**Task to complete**.
Take the records below from their first line to the line with "DFT-PBEsol run on", and restate those lines word for word.

(Stored entries)
First-principles data

DFT-PBEsol run on Ca2AuN in P21/m, neutral Ca vacancy (15-fold site), 32-atom cell, from the pure elements (remark: doubtful) finished: E_form = 4.31 eV
DFT-PBE run on orthorhombic ordered K1.5Rb0.5NiO2 in Amm2, no. 38 finished: average distance between K and its 5 nearest neighbours = 2.875 Å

Computed values

AlPd2Sr (space group Pmmn, orthorhombic) by r²SCAN -> second-order elastic constant C44 17.8 GPa, second-order elastic constant C55 14.8 GPa, second-order elastic constant C66 36.3 GPa
NiCs2F5 (space group P4/mmm, tetragonal) by r²SCAN+U -> second-order elastic constant C11 43.7 GPa, second-order elastic constant C12 6.5 GPa, second-order elastic constant C13 18.9 GPa, second-order elastic constant C33 76.1 GPa, second-order elastic constant C44 17.5 GPa, second-order elastic constant C66 7.3 GPa
Mg2Pt3Ga2 (space group R-3m) by r²SCAN -> second-order elastic constant C11 242 GPa, second-order elastic constant C12 122 GPa, second-order elastic constant C13 78.3 GPa, second-order elastic constant C33 185 GPa, second-order elastic constant C44 65.3 GPa, second-order elastic constant C14 10.2 GPa
YScHg (space group P21/m) by r²SCAN -> second-order elastic constant C46 1.2 GPa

formula & space group & theory & longitudinal speed of sound in a polycrystal [km/s] & transverse speed of sound in a polycrystal [km/s] & elastic Debye temperature [K] & lab value \\
\hline
TaCrMn & Imma & PBEsol & 5.489 & 2.629 & 373.5 & - \\
AlNiMoTi & F-43m & PET-OMat-S (machine-learned potential) & 5.771 & 2.766 & 382.3 & - \\
AlTi$_2$Ru$_3$ & P-3m1 & PBEsol & 6.653 & 3.588 & 497.5 & - \\
Pt$_2$NbTaS$_6$Se$_2$ & Cm & rVV10 & 3.572 & 2.055 & 248.7 & - \\
PtNiCo$_2$Ca$_4$N$_4$ & Fmmm & PBEsol & 6.053 & 3.329 & 450.6 & - \\
MgSnF6 & Fm-3m & PET-MAD-S 1.6+D3(BJ) (machine-learned potential) & 6.248 & 3.417 & 457.9 & - \\
SnAgY$_2$ & Fm-3m & PET-OMAD-S (machine-learned potential) & 3.788 & 1.866 & 215.7 & - \\
RhZr$_3$ & Pm-3n & SevenNet-0 (machine-learned potential) & 4.108 & 1.130 & 141.6 & RhZr3 (amorphous): Debye temperature = 191 K (calorimetric, liquid quenched) \\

RuW7 in Im-3m, No. 229, uniaxially strained by +0.8% along [111]; CHGNet 0.3.0 (machine-learned potential); cell volume per atom 16.0 Å³/atom
FeVBO4 in Pnma, No. 62; PBE+U; cell volume per atom 10.4 Å³/atom
Sr2TiNbO6 in I4/m, +1.5% biaxial strain in the (001) plane; DFT-PBEsol; cell volume per atom 12.6 Å³/atom
Co5Ni2SiGe3 in P-6m2, at 6 GPa; DFT (r2SCAN) (remark: doubtful); cell volume per atom 11.5 Å³/atom
BaCaF4 in R-3m; DFT-PBE; cell volume per atom 17.3 Å³/atom
copper germanium selenide in Cc, No. 9; SevenNet-l3i5 (machine-learned potential); cell volume per atom 22.3 Å³/atom [measured: volume = 21.48 Å³/atom (293 K, diffraction)]
Y2InGaO6 in P-6m2, No. 187, uniaxially strained by -1% along [11-20]; MACE-MPA-0 (machine-learned potential); cell volume per atom 13.7 Å³/atom
NaIO2F2 in Cmcm, No. 63, (010) plane strained biaxially by -1.2%; PET-MAD-S 1.6 (machine-learned potential); cell volume per atom 15.2 Å³/atom [measured: unstrained NaIO2F2 (Cmcm): volume = 15.43 Å³/atom (293 K, diffraction)]
Sn2GeSiO8 in C2, No. 5, (100) plane strained biaxially by +1.5%; DFT-PBEsol; cell volume per atom 16.1 Å³/atom
AgAuS in Pnma, No. 62; PET-OMAD-S (machine-learned potential); cell volume per atom 19.9 Å³/atom
Zr2FePt3 in R-3m, No. 166; DFT-PBEsol; cell volume per atom 16.4 Å³/atom
ordered MoS1.5Se0.5 in P-3m1, No. 164, P-3m1 ordering, 20% unlike pairs; PBE+D3(BJ); cell volume per atom 17.8 Å³/atom
Zr2CO in P4/mmm; DFT (LDA); cell volume per atom 11.9 Å³/atom
HfZrCN in Pm, No. 6, uniaxially strained by -1% along [010]; PET-OMat-S (machine-learned potential); cell volume per atom 12.3 Å³/atom
LiCaAlF6 in P-31c, -1% biaxial strain in the (0001) plane; DFT-PBE; cell volume per atom 12.0 Å³/atom [measured: unstrained LiCaAlF6 (P-31c): volume = 11.57 Å³/atom (diffraction)]
CuBeCl4 in P-4m2, No. 115; PBE+D3(BJ); cell volume per atom 20.7 Å³/atom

At the PBE0@PBE level, 2H-WSe2 (space group P63/mmc) (+1.5% biaxial strain in the (0001) plane) shows a calculated E_gap of 1.9 eV. Experiment gives unstrained WSe2 (2H, P63/mmc) a band gap of 1.2 eV (bulk, indirect).

At the PBEsol level, Ge3Si (space group P-4m2) shows a calculated E_gap of 0.2 eV.

At the RPBE level, LaRe3Si2 (space group P6/mmm) shows a calculated E_gap of 0.0 eV.

According to PBEsol, AgAuPt2 (space group Pmm2, #25) has a calculated E_gap of 0.0 eV.

According to PBE, LiNb2O5 (space group Cmmm, #65) (+1.5% uniaxial strain along [010]) has a calculated E_gap of 0.0 eV.

At the SCAN level, a two-dimensional crystal of Pt3SSe4Te (+1.6% uniaxial strain along a shortest lattice vector, other dimensions held) shows a calculated E_gap of 1.5 eV.

At the PBEsol level, SSiSr3 (space group P3m1, #156) (at 2 GPa) shows a calculated E_gap of 0.5 eV.

According to PBE, LiMn2S4 (space group Fd-3m, #227) (-1.5% uniaxial strain along [110]) has a calculated E_gap of 0.0 eV.

At the revTPSS level, OsSSb (space group P2_1/c, #14) (+1.5% uniaxial strain along [100]) shows a calculated E_gap of 1.2 eV. Measurements on unstrained OsSSb (P21/c) find a band gap of 1.2 eV (powder, 300 K, handbook value).

At the GW (G0W0 from PBE) level, SSe3W2 (space group P3m1, #156) (remark: doubtful: the k-points may have missed a band edge, or a crossing of bands) shows a calculated E_gap of 1.3 eV.

At the SCAN level, body-centered tetragonal OZn shows a calculated E_gap of 1.1 eV. When OZn (wurtzite, P63mc) is measured, the band gap is 3.2 eV.

According to PBE0, Au6BrClCr2O8 (space group P4mm, #99) has a calculated E_gap of 0.0 eV.

At the PW91 level, alpha-RuP4 (space group P21/c) shows a calculated E_gap of 0.8 eV. When it is measured, the band gap is 0.38 eV (r, CdP4 type, powder, 300 to 500 K, thermal gap, twice the resistivity activation energy, resistivity vs temperature).

According to B3PW91, Ge2Si (space group C2/m, #12) (+1% biaxial strain in the (001) plane) has a calculated E_gap of 1.3 eV.

According to PBEsol, HfN7Ta2W4 (space group C2/m, #12) has a calculated E_gap of 0.0 eV.

According to PBEsol, CaMnBi2 (space group P4/nmm) (+3% shear strain between [110] and [001]) (remark: not the ground state) has a calculated E_gap of 0.0 eV. As measured, unstrained CaMnBi2 (P4/nmm) has a band gap of 0 eV (a metal, no gap).

At the HSE06 level, Ba3O9Ti2Zr (space group Pmm2, #25) (+2% uniaxial strain along [001]) shows a calculated E_gap of 3.7 eV.

According to PBE, FeGa4 (space group Im-3m, #229) (remark: doubtful) has a calculated E_gap of 0.0 eV.

According to PBE+D3(BJ), Hf3Se8Te2V2 (space group P3m1, #156) (+0.75% uniaxial strain along [1-100]) has a calculated E_gap of 0.0 eV.

At the optB88-vdW level, BiMgReSb (space group I4/mmm, #139) shows a calculated E_gap of 0.0 eV.

At the HSE06@PBE level, Zn2InAl3O8 (space group Cm) shows a calculated E_gap of 4.1 eV.

According to HSE06, AlAsB2Sb2 (space group P3m1, #156) has a calculated E_gap of 1.2 eV.

At the SCAN level, Si2GeSn (space group P3m1) (+2.4% biaxial strain in the (10-10) plane, other dimensions held) shows a calculated E_gap of 0.0 eV.

At the HSE06@PBE level, Al5AsP4 (space group I-4, #82) (-3% biaxial strain in the (001) plane, other dimensions held) shows a calculated E_gap of 2.0 eV.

DFT results

Crystal & Symmetry & System & Theory & Result & measured \\
\hline
MgGeO$_3$ & P2$_1$/m, monoclinic & - & GGA-PBEsol & computed minimum vertical band gap 3.393 eV & MgGeO3 (Pbca): optical gap 5.68 eV (polycrystal, 295 K, diffuse reflectance) \\
ordered HgS$_{0.25}$Te$_{0.75}$ & P3m1, trigonal & - & Stillinger-Weber (force field) & mean atomic volume 31.3 Å³ per atom & - \\
AcInS$_2$ & P2$_1$/m, monoclinic & - & GGA-PBEsol & lowest Γ-point phonon frequency excluding acoustic modes (imaginary reported as negative) 50.30 cm-1; average high-frequency dielectric constant 10.28; n$_{avg}$ (long-wavelength limit, mean over directions) 3.206 & - \\
Mg$_2$LaZn$_2$ & I4/mmm, tetragonal & -2% biaxial strain in the (110) plane & r2SCAN+SOC & mean atomic volume 22.4 Å³ per atom & - \\
V$_5$RhZn$_2$ & P-4m2, tetragonal & - & MACE-MPA-0 (machine-learned potential) & mean atomic volume 13.5 Å³ per atom & - \\
Cu$_2$Al$_2$S$_3$Te & C2, monoclinic & - & LDA & bulk modulus B 86 GPa & - \\
Al$_4$NAs$_3$ & Amm2, orthorhombic & +1.5% biaxial strain in the (001) plane & r²SCAN & mean atomic volume 19.4 Å³ per atom & - \\
Ru$_3$Pt & Pm-3m, cubic & - & r²SCAN & electronic density of states near the Fermi level (within about 0.4 eV) 1.001 states/eV per atom; arithmetic mean of the Voigt and Reuss shear moduli 201.1 GPa; Young's modulus (Voigt–Reuss–Hill average) 499.7 GPa; highest zone-center phonon frequency of the computed cell 183.9 cm-1; Voigt-Reuss-Hill Poisson ratio ν$_{VRH}$ 0.243; longitudinal wave velocity of the polycrystalline aggregate 6.320 km/s & - \\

**Reply to the task**.
First-principles data

DFT-PBEsol run on Ca2AuN in P21/m, neutral Ca vacancy (15-fold site), 32-atom cell, from the pure elements (remark: doubtful) finished: E_form = 4.31 eV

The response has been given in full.